**Text provided:**
+++++

Academic talk (and rants) aside, I am aware I haven’t posted quite as regularly. That’s because I want my essays to evolve a little more. And yet, it’s hard to leave the blog blank for long – hence this rambling post. But let me assure you: there are travel pieces in the works. One is about a trip to my family’s ancestral temple in the district of Thanjavur in south India; another is about my travels in Peru and my conversations, while on the train to Machu Picchu, with fellow Latin American travelers.
I also want to mention the two books I am reading. The first is a 7th century work of fiction in Sanskrit, called Dasakumaracharita, by Dandin (translated by Isabelle Onians for the Clay Sanskrit Library; Onians’ interpretive notes at the end of the book are essential for a richer understanding of prose). The story is about the adventures of ten young men, who set out on separate and somewhat interlinked journeys in north India, which at the time consisted of a patchwork of kingdoms. Dasakumaracharita provides a glimpse of the sensibility and religious views of that period. I might write a longer essay on the book when I am done (and considering that I am terribly slow reader, you might have to wait a while).
The second book – in sharp contrast to Dasakumaracharita – is Brian Greene’s The Elegant Universe, my first real introduction to physics. When I was in the second grade, my father bought me a book called Children’s Knowledge Bank, a collection of easy-to-read articles, each a page long. There was one on Einstein’s General Theory of Relativity. Of course, I was clueless then, and I don’t understand much now either.

+++++

**Prompt A:**
According to the blog post about travel essays and current reading, who translated Dasakumaracharita for the Clay Sanskrit Library?
**Prompt B:**
List the titles of all the books that the blog post about travel essays and current reading mentions.

**Dataset extract:**

+++++

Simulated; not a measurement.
{"title": "Selective deposition: binding and first reactions of Ru(cymene)(chd) [(1,3-cyclohexadiene)(p-cymene)ruthenium] on Si(100)-(2×1), with one H on each dimer atom", "notation": "A star marks what is bound to the surface. ·H marks a molecule or ligand that has taken up a hydrogen. cymene is p-cymene and chd is 1,3-cyclohexadiene.", "series": [{"series": "Selective deposition: Ru(cymene)(chd) [(1,3-cyclohexadiene)(p-cymene)ruthenium] on each surface", "what_changes": "the surface"}, {"series": "Selective deposition: each precursor on Si(100)-(2×1), with one H on each dimer atom", "what_changes": "the precursor"}], "method": {"slab": "The slab was cut from the bulk crystal, with 7 atomic layers and an H-capped back. The lowest 2 layers and their H are held. For this record DFT relaxed all but the 32 held atoms of the slab's 80 (Si₅₆H₂₄), in a periodic cell of 10.87 by 10.87 Å at 90° (1.18 nm²) that is 32.5 Å high.", "dft": "Plane-wave PAW DFT, with a cutoff of 510 eV (around which the plane waves fade out), a 2×2 mesh of k-points shifted from Γ by 0.5 and 0.5 of a step, Gaussian smearing of 0.01 eV and a dipole correction. Each gas is one molecule in a box, at the same cutoff. Structures were converged on r²SCAN+rVV10's own forces, to 0.03 eV/Å unless a doubt says otherwise, by our optimiser, in which a learned potential only chooses the next point. Each energy is then a single point with a search for lower electronic states, magnetic ones included. The values in HSE06-D3(BJ), optB88-vdW, rev-vdW-DF2 and ωB97M-V are such single points on r²SCAN+rVV10's structures, and not those methods' own minima or saddles. ωB97M-V was run only where r²SCAN+rVV10 gives the slab a gap of over 1.2 eV in all the states concerned.", "search_for_poses": "Poses of the whole molecule were proposed by the learned potential PET-MAD-S 1.6.0 and another learned potential, from 240 starts and by brief heating. DFT relaxed 7 of the lowest. The bound state is the lowest that stayed whole, of those and of the reactions' own starts, and a lower one may exist.", "search_for_reactions": "The sorts of reaction were chosen by rule, from the molecule's groups and the face's sites. Each was searched with the potential PET-MAD (PET-MAD-S 1.6, learned from r²SCAN without spin), with D3(BJ) added, from many docked starts at a few sites of each kind and from the lowest poses, by climbing from half-made bonds and by driving them. A second search with a learned potential proposed further paths. DFT followed the likeliest paths of the likeliest sorts, going by their tops and by how firmly their products are held. A product is its own path's, and a lower one may lie at another site. A saddle has a negative curvature in DFT, and was followed down on both sides. No barrier was searched for between the gas, the bound state and a path's own start. A lower path, or another reaction altogether, may exist.", "warnings": "The optimiser's points go through the program's interface for dynamics, which can warn of a trajectory's energy whenever the search jumps to an unrelated structure. A real change of electronic state at a given structure shows against its single point, and is then listed as a doubt.", "states": "All of these are r²SCAN+rVV10's, unless a key names another method. An atom's number is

+++++

**Result A:**
Isabelle Onians

**Result B:**
Dasakumaracharita, The Elegant Universe, and Children’s Knowledge Bank